Economist have said the repayments would be a vital step towards Zimbabwe qualifying for an International Monetary Fund (IMF) programme.
But such a programme could come with politically painful conditions, including a reduction of the huge civil service and a cut in the budget deficit from 16 percent to single-digit levels, say analysts.
Ncube said he would discuss the size of the civil service wage bill with new President Emmerson Mnangagwa, but did not go into further detail.
Previous efforts to cut public sector wages – responsible for 93 percent of the national budget – and civil service jobs were blocked by former president Robert Mugabe.
“Internally we need fiscal consolidation and making sure that on the expenditure side, we live within our means or move towards that. That is always a process, always need a kind of three-year process, fiscal consolidation is not a big bang approach,” the minister said.
Ncube confirmed media reports he would look into removing the quasi currency bond note in a package of currency reforms due to be announced at the end of September, and said he eventually wanted to bring back Zimbabwe’s own currency.

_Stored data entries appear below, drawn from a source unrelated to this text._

# Output of a DFT surrogate for materials that may not exist (not simulated directly)

When La₄Ni₂In₃ (P2/m) is calculated with ML-DFT-r2SCAN, the formation energy from the elements is -0.51 eV per atom.
When the (Al_Ca + Ca_Al) defect complex in CaLaMnAl₈Fe (Pmn2₁) (charge: 0) is calculated with ML-DFT-r2SCAN, the defect formation energy E_form of a closely spaced antisite pair is 1.71 eV.
When CuZn₂Ga₈ (C2/m) is calculated with ML-DFT-r2SCAN, the bulk elastic modulus is 65 GPa.
We ran ML-DFT-r2SCAN on Be₂Te₃O₈ (C2/c) (at 300 K) and found that its isotope-pure lattice thermal conductivity (LTC) is 3.14 W/mK.
When Hf₇Ta₁₄Ga₁₄GeMoRu₇ (P3̄m1) is calculated with ML-r²SCAN+rVV10, the formation energy from the elements is -0.47 eV per atom.
We ran ML-DFT-r2SCAN on a-SiO₂/(Al,Sm)Ox/a-HfO₂ (Al:Sm = 75:25 in the interlayer) (remark: a learned potential made the glass; this method failed a lab check; the HfO2 is largely crystalline) and found that its ΔVT is -0.081 V.
We ran an ML model of a learned potential on amorphous As45S55 and found that its specific mass is 3.08 g/cm^3.
We ran ML-r²SCAN+rVV10 on HgAsS₂Br (P2₁/m) and found that its formation energy from the elements is -0.27 eV per atom.
We ran ML-DFT-r2SCAN on the (Pt_Ga + Ga_Pt) defect complex in ScPt₂Ga₂ (I4/mmm) (charge: 0) and found that its defect formation energy E_form of a closely spaced antisite pair is 1.18 eV.
We ran ML-r²SCAN+rVV10 with HSE06 band edges on the cubic In₂O₃(110)/rock-salt MgO(100) interface and found that its VBO (In₂O₃ − MgO) is -0.05 eV.
When the (022̄1) surface plane of Al₇Sn₄ (R3̄m) is calculated with ML-RPBE, the RPBE-calculated hydrogen adsorption energy ΔE_H* is 0.00 eV.
When Rb₂TlCrBr₆ (P2₁/c) is calculated with ML-r²SCAN+U+rVV10, the CBM effective mass is 2.9 m_e.
We ran ML-DFT-r2SCAN on Li₂NbVS₄ (P1) and found that its predicted electronic band gap is 0.42 eV.
We ran ML-r²SCAN+rVV10 with HSE06 band edges on Cl on Te's site in CdTe (F-43m) (remark: further charges may be stable) and found that its (1+/0) charge transition level above the VBM is 1.54 eV.
When an Al-for-Hf substitution in orthorhombic PbHfO₃ (Pbam) is calculated with an ML model of the study of a defect (r²SCAN, against HSE06's band edges) (remark: further charges may be stable), the E_form (mid-gap Fermi level, growth conditions favoring the defect) is 0.40 eV.
We ran ML-DFT-r2SCAN on ScTa₈Ti₇C₁₆ (F4̄3m) and found that its G-modulus is 217 GPa.
We ran ML-DFT-HSE06 on Sn2Ge2TeS (P1) and found that its predicted electronic band gap is 0.29 eV.
We ran ML-r²SCAN+rVV10 on amorphous 96.4SrO·3.6Al₂O₃ (remark: a learned potential made the glass) and found that its elastic modulus (E) is 53 GPa.
When Mg₂CdZnSe₄ (I4̄2m) is calculated with ML-DFT-r2SCAN, the CBM effective mass is 0.179 m_e.
We ran ML-DFT-r2SCAN on Sr2ZrTi2GeO10 (Pm) (remark: without LO-TO splitting) and found that its ω_max(Γ) is 857 cm-1.
When the (100) surface plane of Li₅Mn₃TeO₁₀ (Pm) is calculated with ML-DFT-r2SCAN, the surface energy is 0.69 J m-2.
When Sr₂V(BO₃)₂ (Pnnm) is calculated with ML-r²SCAN+U, the CBM effective mass is 0.56 m_e.
When Sr₂CaSn₄Zn₃ (P4̄m2) is calculated with ML-DFT-r2SCAN, the predicted electronic band gap is 0.00 eV.
When In-doped Cu at 900 K is calculated with ML-DFT-r2SCAN, the segregation free energy at grain boundaries (ΔF_seg) is -0.54 eV.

The southern African nation dumped its currency in favour of the U.S. dollar in 2009 following years of hyperinflation, and introduced bond notes in November 2016 in a bid to ease acute shortages of cash.
The shortages have however worsened while a black market continues to thrive.
“Ultimately we would like to have a Zimbabwe dollar that is stable, that we have confidence in and we will start working towards that and you will hear in the monetary policy statement the first steps towards that,” Ncube said.
The 55-year-old Cambridge University graduate is a former chief economist and vice president at the African Development Bank and is a visiting professor at Oxford University.